The black level is the signal level you get in the absence of light. It's a positive value because:
- the value is not the same for every sensel (hence the need for dark frame subtraction)
- values below black level do appear (because of the additive noise); a noise reduction or a frame stacking step can make use of those sub-black values.
"Pushing" the black level to a lower value would be the same as changing the input curve (rendering deep shadows in a lighter tone, rather than black). You probably liked the look, but there's no additional dynamic range to gain this way.
If the black level is incorrectly set above the real value, you will see additional detail from lowering it. Otherwise, there's little or no point in changing it.

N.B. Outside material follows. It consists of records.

Relaxed structures: Pm-3m Pd3Sn(100) on Pnma SrHfO3(010)

2 cells of Pd3Sn(100) on 1 of SrHfO3(010), with [01-1] along [001]; the film is strained by +2.3% and +2.0% in the plane and −2.5% along its normal. The learned potential PET-MAD placed the film on the substrate, for up to three pairs of terminations. DFT then relaxed up to 6 Å on each side of the interface, with the rest of the substrate held and the rest of the film rigid, and the same atoms of each slab alone.

The interface (10 Hf, 30 O, 18 Pd, 6 Sn and 10 Sr atoms), relaxed in r2SCAN+rVV10:
74
Lattice="5.7614 0 0 0 5.779 0 0 0 43.2" pbc="T T F"
O 3.241 2.734 6.577
O 5.402 5.622 6.576
Sr 2.999 0.218 6.716
Sr 5.648 3.11 6.72
O 1.177 1.712 8.338
O 1.706 4.602 8.339
Hf 0.015 0.022 8.572
Hf 2.866 2.91 8.572
O 4.068 1.192 8.86
O 4.577 4.08 8.86
O 0.386 0.096 10.655
Sr 5.743 2.741 10.672
O 2.497 2.986 10.655
Sr 2.902 5.629 10.671
O 4.139 1.263 12.395
O 4.503 4.152 12.395
Hf 0 0 12.686
Hf 2.881 2.889 12.686
O 1.258 1.627 12.978
O 1.622 4.516 12.978
Sr 2.851 0.141 14.723
O 3.273 2.81 14.723
Sr 0.03 3.031 14.723
O 5.369 5.7 14.723
O 1.258 1.627 16.468
O 1.622 4.516 16.468
Hf 0 0 16.76
Hf 2.881 2.889 16.76
O 4.139 1.263 17.051
O 4.503 4.152 17.051
O 0.393 0.079 18.796
Sr 5.731 2.748 18.796
O 2.488 2.969 18.796
Sr 2.91 5.638 18.796
O 4.111 1.238 20.572
O 4.531 4.127 20.573
Hf 2.863 2.88 20.824
Hf 0.017 5.77 20.824
O 1.207 1.68 21.089
O 1.673 4.569 21.09
Sr 2.893 0.06 22.93
O 3.19 2.857 22.869
Sr 5.748 2.948 22.93
O 5.451 5.751 22.869
O 1.435 1.463 24.592
O 1.444 4.352 24.591
Hf 5.76 0.016 24.865
O 4.327 1.464 24.919
Hf 2.88 2.906 24.865
O 4.313 4.354 24.917
Pd 1.44 1.464 27.035
Pd 1.437 4.354 27.034
Pd 4.319 1.465 27.125
Pd 4.319 4.354 27.124
Sn 2.842 0.019 28.853
Sn 0.035 2.909 28.853
Pd 0.019 0.019 29.037
Pd 2.857 2.909 29.037
Pd 1.436 1.465 30.922
Pd 4.316 1.461 30.891
Pd 4.322 4.35 30.891
Pd 1.44 4.355 30.922
Sn 2.879 0.016 32.783
Pd 5.758 0.02 32.822
Pd 2.877 2.91 32.822
Sn 5.76 2.905 32.783
Pd 1.441 1.462 34.757
Pd 4.319 1.463 34.756
Pd 1.438 4.352 34.756
Pd 4.322 4.351 34.757
Sn 2.88 0.015 36.629
Sn 5.761 2.905 36.629
Pd 0.003 0.023 36.653
Pd 2.883 2.912 36.653

The strained slab of Pm-3m Pd3Sn(100) alone (18 Pd and 6 Sn atoms), relaxed in r2SCAN+rVV10:
24
Lattice="5.7614 0 0 0 5.779 0 0 0 23.04" pbc="T T F"
Pd 1.437 4.347 6.749
Pd 4.319 4.347 6.748
Pd 1.437 1.458 6.753
Pd 4.317 1.457 6.753
Sn 2.877 0.011 8.516
Sn 5.758 2.903 8.516
Pd 5.758 0.01 8.636
Pd 2.877 2.906 8.636
Pd 1.438 1.455 10.537
Pd 4.317 1.459 10.537
Pd 1.433 4.345 10.54
Pd 4.316 4.348 10.54
Sn 2.877 0.009 12.416
Sn 5.757 2.899 12.416
Pd 5.755 0.014 12.455
Pd 2.875 2.904 12.455
Pd 1.438 1.456 14.39
Pd 4.316 1.457 14.389
Pd 1.436 4.346 14.389
Pd 4.319 4.345 14.39
Pd 0 0.017 16.286
Sn 2.877 0.009 16.263
Pd 2.881 2.906 16.286
Sn 5.758 2.898 16.263

The interface (10 Hf, 30 O, 18 Pd, 6 Sn and 10 Sr atoms), relaxed in r2SCAN+rVV10:
74
Lattice="5.7614 0 0 0 5.779 0 0 0 44.8" pbc="T T F"
O 4.234 1.351 7.163
O 4.414 4.239 7.156
Hf 5.706 0.008 7.412
Hf 2.937 2.899 7.412
O 1.383 1.493 7.594
O 1.503 4.384 7.594
Sr 2.836 0.076 9.226
Sr 0.044 2.965 9.223
O 3.25 2.837 9.352
O 5.396 5.722 9.351
O 1.238 1.646 11.092
O 1.643 4.537 11.095
Hf 2.87 2.878 11.397
Hf 0.008 5.767 11.398
O 4.139 1.263 11.676
O 4.503 4.152 11.676
O 0.393 0.079 13.421
Sr 5.731 2.748 13.421
O 2.488 2.969 13.421
Sr 2.91 5.638 13.421
O 4.139 1.263 15.166
O 4.503 4.152 15.166
Hf 0 0 15.457
Hf 2.881 2.889 15.457
O 1.258 1.627 15.749
O 1.622 4.516 15.749
Sr 2.851 0.141 17.494
O 3.273 2.81 17.494
Sr 0.03 3.031 17.494
O 5.369 5.7 17.494
O 1.258 1.627 19.239
O 1.622 4.516 19.239
Hf 0 0 19.531
Hf 2.881 2.889 19.531
O 4.139 1.263 19.822
O 4.503 4.152 19.822
O 0.387 0.081 21.565
Sr 5.744 2.744 21.552
O 2.507 2.971 21.565
Sr 2.908 5.633 21.554
O 4.116 1.231 23.341
O 4.546 4.124 23.349
Hf 0.022 0.018 23.626
Hf 2.878 2.905 23.624
O 1.222 1.68 23.831
O 1.681 4.569 23.835
Sr 2.95 0.192 25.475
Sr 5.703 3.076 25.467
O 3.222 2.748 25.642
O 5.472 5.665 25.653
Pd 3.018 2.616 27.889
Pd 0.177 5.42 27.859
Pd 0.173 2.49 28.216
Pd 3.057 5.413 28.233
Sn 1.626 1.094 29.872
Sn 4.509 3.975 29.874
Pd 4.465 1.11 29.992
Pd 1.557 4.013 29.97
Pd 0.155 2.549 31.888
Pd 3.021 2.566 31.856
Pd 0.147 5.447 31.871
Pd 3.029 5.435 31.882
Sn 1.589 1.107 33.759
Pd 4.468 1.112 33.799
Pd 1.587 4.002 33.799
Sn 4.469 3.997 33.759
Pd 0.15 2.554 35.733
Pd 3.028 2.555 35.733
Pd 0.148 5.444 35.733
Pd 3.031 5.443 35.733
Sn 1.589 1.107 37.606
Pd 4.473 1.115 37.63
Pd 1.593 4.004 37.63
Sn 4.47 3.997 37.606

The interface (10 Hf, 30 O, 18 Pd, 6 Sn and 10 Sr atoms), relaxed in r2SCAN+rVV10:
74
Lattice="5.7614 0 0 0 5.779 0 0 0 44.8" pbc="T T F"
O 3.241 2.734 7.251
O 5.402 5.622 7.251
Sr 2.999 0.218 7.391
Sr 5.648 3.11 7.395
O 1.177 1.712 9.013
O 1.706 4.602 9.014
Hf 0.015 0.022 9.247
Hf 2.866 2.91 9.247
O 4.068 1.192 9.534
O 4.577 4.08 9.535
O 0.386 0.096 11.33
Sr 5.743 2.741 11.347
O 2.497 2.986 11.33
Sr 2.902 5.629 11.345
O 4.139 1.263 13.07
O 4.503 4.152 13.07
Hf 0 0 13.361
Hf 2.881 2.889 13.361
O 1.258 1.627 13.652
O 1.622 4.516 13.652
Sr 2.851 0.141 15.398
O 3.273 2.81 15.398
Sr 0.03 3.031 15.398
O 5.369 5.7 15.398
O 1.258 1.627 17.143
O 1.622 4.516 17.143
Hf 0 0 17.434
Hf 2.881 2.889 17.434
O 4.139 1.263 17.726
O 4.503 4.152 17.726
O 0.393 0.079 19.471
Sr 5.731 2.748 19.471
O 2.488 2.969 19.471
Sr 2.91 5.638 19.471
O 4.511 4.143 21.193
O 4.122 1.248 21.291
Hf 2.864 2.883 21.5
Hf 0.016 5.761 21.498
O 1.653 4.551 21.738
O 1.229 1.655 21.796
O 3.224 3.024 23.546
O 5.431 5.604 23.549
Sr 2.9 -0.001 23.588
Sr 5.756 2.976 23.602
O 1.436 1.463 25.056
O 1.46 4.354 25.368
Hf 0.029 0.042 25.518
O 4.319 1.441 25.54
Hf 2.869 2.869 25.52
O 4.342 4.327 25.781
Pd 4.333 1.443 27.828
Pd 1.455 4.34 27.812
Sn 4.336 4.336 28.077
Sn 1.453 1.448 28.188
Pd 0.003 2.903 29.88
Pd 2.908 2.905 29.878
Pd 2.904 5.771 29.883
Pd 5.761 5.768 29.881
Pd 4.335 1.448 31.772
Pd 1.454 4.335 31.774
Sn 1.454 1.446 31.904
Sn 4.334 4.336 31.946
Pd 0.013 0 33.758
Pd 2.894 0.003 33.758
Pd 0.013 2.893 33.758
Pd 2.894 2.89 33.758
Sn 1.454 1.443 35.743
Pd 4.338 1.447 35.657
Pd 1.457 4.336 35.657
Sn 4.335 4.333 35.743
Pd 2.9 0.002 37.518
Pd 0.019 2.891 37.518
Pd 2.896 2.889 37.519
Pd 0.015 5.778 37.519

The strained slab of Pm-3m Pd3Sn(100) alone (18 Pd and 6 Sn atoms), relaxed in r2SCAN+rVV10:
24
Lattice="5.7614 0 0 0 5.779 0 0 0 23.04" pbc="T T F"
Pd 4.332 1.441 6.737
Pd 1.452 4.331 6.737
Sn 1.451 1.441 6.841
Sn 4.332 4.33 6.841
Pd 0.011 2.886 8.662
Pd 2.892 2.885 8.662
Pd 0.011 5.775 8.662
Pd 2.892 5.775 8.662
Pd 4.332 1.441 10.542
Pd 1.452 4.331 10.542
Sn 1.451 1.441 10.692
Sn 4.331 4.33 10.692
Pd 0.011 2.887 12.523
Pd 2.891 2.884 12.523
Pd 0.01 5.774 12.523
Pd 2.891 5.777 12.523
Pd 4.335 1.441 14.422
Pd 1.455 4.331 14.422
Sn 1.452 1.438 14.508
Sn 4.332 4.327 14.508
Pd 0.017 2.886 16.283
Pd 2.893 2.883 16.283
Pd 0.012 5.773 16.283
Pd 2.897 5.775 16.283
Relaxed surfaces of YLuCo4 (P-3m1)

Miller indices refer to the conventional cell with roughly a = 5.0 Å, c = 8.2 Å. A slab's termination, or an adsorbate's site, needn't be the most stable one. Unless it was free, the lattice is the bulk crystal's, which may come from another functional.

A (0001) slab (32 Co, 8 Lu and 8 Y atoms, net moment 42.8 μB), relaxed in r2SCAN:
48
Lattice="4.984 0 0 0 8.6325 0 0 0 32.2685" pbc="T T F"
Co 0 0 8.148
Y 2.492 7.019 8.141
Y 0 3.003 8.191
Co 1.31 0.768 9.796
Co 3.674 0.768 9.796
Co 2.492 2.932 9.835
Co 1.257 5.013 9.843
Co 3.727 5.013 9.843
Co 0 7.077 9.784
Lu 0 2.9 11.347
Lu 2.492 7.195 11.335
Co 0 0.018 11.843
Co 2.492 4.324 11.952
Lu 2.492 1.449 12.421
Lu 0 5.769 12.453
Co 1.229 7.931 13.947
Co 3.755 7.931 13.947
Co 0 1.432 13.953
Co 1.254 3.608 13.982
Co 3.73 3.608 13.982
Co 2.492 5.748 13.972
Y 2.492 1.442 15.567
Y 0 5.753 15.59
Co 0 8.627 16.115
Co 2.492 4.322 16.153
Y 0 2.874 16.701
Y 2.492 7.196 16.678
Co 1.238 0.708 18.286
Co 3.746 0.708 18.286
Co 2.492 2.884 18.316
Co 1.263 5.018 18.322
Co 3.721 5.018 18.322
Co 0 7.2 18.296
Lu 0 2.868 19.848
Lu 2.492 7.18 19.815
Co 0 8.625 20.316
Co 2.492 4.299 20.425
Lu 2.492 1.416 20.921
Lu 0 5.753 20.933
Co 0 1.384 22.434
Co 1.235 7.936 22.426
Co 3.749 7.936 22.426
Co 1.182 3.548 22.472
Co 3.802 3.548 22.472
Co 2.492 5.872 22.484
Y 2.492 1.313 24.077
Co 2.492 4.317 24.121
Y 0 5.93 24.127

A (0001) slab (16 Co, 4 Lu and 4 Y atoms, net moment 21.2 μB), relaxed in r2SCAN with the first 10 atoms held:
24
Lattice="4.984 0 0 -2.492 4.3162 0 0 0 31.7063" pbc="T T F"
Lu 2.492 1.439 12.421
Co 0 1.425 13.972
Co -1.258 3.604 13.972
Co 1.258 3.604 13.972
Y 2.492 1.439 15.572
Co 0 0 16.134
Y 0 2.877 16.697
Co 1.234 0.712 18.297
Co 3.75 0.712 18.297
Co 2.492 2.892 18.297
Y 0 2.877 8.093
Co 0 0 8.18
Co 1.298 0.749 9.835
Co 3.686 0.749 9.835
Co 2.492 2.818 9.835
Lu 0 2.877 11.339
Co 0 0 11.888
Lu 0 2.877 19.835
Co 0 0 20.345
Lu 2.492 1.439 20.937
Co 0 1.435 22.467
Co -1.249 3.599 22.467
Co 1.249 3.599 22.467
Y 2.492 1.439 24.061

A (01-12) slab (32 Co, 8 Lu and 8 Y atoms, net moment 40.5 μB), relaxed in r2SCAN:
48
Lattice="4.984 0 0 0 12.1038 0 0 0 27.1479" pbc="T T F"
Lu 0 5.204 7.717
Y 2.492 10.382 8.052
Co 1.203 7.849 8.406
Co 3.781 7.849 8.406
Co 0 2.58 8.866
Co 2.492 5.981 9.039
Co 0 12.009 9.032
Y 2.492 1.51 9.245
Co 0 9.62 9.554
Co 1.304 4.087 10.053
Co 3.68 4.087 10.053
Lu 0 6.637 10.497
Lu 2.492 8.505 10.714
Co 1.287 11.099 10.977
Co 3.697 11.099 10.977
Y 0 1.59 11.385
Co 2.492 5.654 11.638
Co 2.492 3.024 12.002
Co 0 9.186 12.071
Co 2.492 0.551 12.549
Y 0 4.458 12.699
Co 1.226 7.196 13.086
Co 3.758 7.196 13.086
Lu 2.492 9.805 13.455
Lu 0 11.534 13.693
Co 1.266 2.039 14.062
Co 3.718 2.039 14.062
Y 2.492 4.777 14.449
Co 0 8.684 14.599
Co 2.492 0.049 15.077
Co 0 6.211 15.146
Co 0 3.581 15.51
Y 2.492 7.645 15.763
Co 1.205 10.24 16.171
Co 3.779 10.24 16.171
Lu 0 0.73 16.434
Lu 2.492 2.598 16.651
Co 1.188 5.148 17.095
Co 3.796 5.148 17.095
Co 2.492 11.719 17.594
Y 0 7.725 17.903
Co 0 3.254 18.109
Co 2.492 9.33 18.116
Co 2.492 6.656 18.282
Co 1.289 1.386 18.742
Co 3.695 1.386 18.742
Y 0 10.957 19.096
Lu 2.492 4.031 19.431

A (10-12) slab (32 Co, 8 Lu and 8 Y atoms, net moment 40.2 μB), relaxed in r2SCAN:
48
Lattice="4.984 0 0 0 12.1038 0 0 0 27.1955" pbc="T T F"
Y 0 3.827 7.61
Lu 2.492 10.517 8.208
Co 1.23 1.058 8.353
Co 3.754 1.058 8.353
Co 0 6.448 8.902
Co 2.492 3.004 8.993
Co 0 8.916 9.041
Lu 2.492 7.437 9.436
Co 0 11.373 9.498
Co 1.31 4.903 10.073
Co 3.674 4.903 10.073
Y 0 2.353 10.465
Y 2.492 0.42 10.718
Co 1.257 9.863 10.957
Co 3.727 9.863 10.957
Lu 0 7.257 11.419
Co 2.492 3.347 11.698
Co 2.492 5.862 12.047
Co 0 11.871 12.086
Co 2.492 8.316 12.501
Lu 0 4.466 12.733
Co 1.212 1.797 13.146
Co 3.772 1.797 13.146
Y 2.492 11.258 13.513
Y 0 9.452 13.682
Co 1.28 6.809 14.049
Co 3.704 6.809 14.049
Lu 2.492 4.14 14.462
Co 0 0.29 14.695
Co 0 2.744 15.149
Co 2.492 8.839 15.109
Co 0 5.259 15.497
Lu 2.492 1.35 15.777
Co 1.235 10.847 16.238
Co 3.749 10.847 16.238
Y 0 8.187 16.478
Y 2.492 6.253 16.73
Co 1.182 3.703 17.123
Co 3.802 3.703 17.123
Co 2.492 9.337 17.698
Lu 0 1.17 17.759
Co 0 5.602 18.202
Co 2.492 11.794 18.155
Co 2.492 2.158 18.294
Co 1.262 7.548 18.842
Co 3.722 7.548 18.842
Lu 0 10.193 18.988
Y 2.492 4.779 19.586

Changing the black level also changes the colors in shadows, because the white balance multipliers are usually not equal. If you set all of them to 1, the color cast introduced by changing black level disappears.
On the other hand, there might be additional dynamic range to gain from pushing white level to a higher value. With recent versions, this additional gain will be less than 0.02 EV.
/**
* White level
*
* With PREFERRED_RAW_TYPE set to CCD, most cameras appear to clip above 16300
* (most of them actually use the full range, until 16382)
*
* one size fits all: 16200 may sacrifice up to 0.02 EV of highlights
* that is, log2((16382-2048) / (16000-2048))
*/
#define WHITE_LEVEL 16200
However, if you find pink highlights with this value, I'd be interested to see a sample MLV.
@Danne: pushing white to 16383 may be a little optimistic; there are exposure settings that clip to this value and there are exposure settings that clip to a slightly lower level (including 5D3). Usually, if white level is above clipping point, you get pink highlights; but in some cases, the result is pretty good anyway, so it's a bit of an edge case.
You can check the white level in the samples in this thread:
http://www.magiclantern.fm/forum/index.php?topic=11899.0e.g. with octave (requires
read_raw.m):
a = read_raw("frame.dng");
prctile(a(:), [90 95 99 99.9 99.99 99.999])
Note the max value from the image can exceed the clipping point from one sensel (happens with hot pixels), that's why I prefer checking it with percentiles.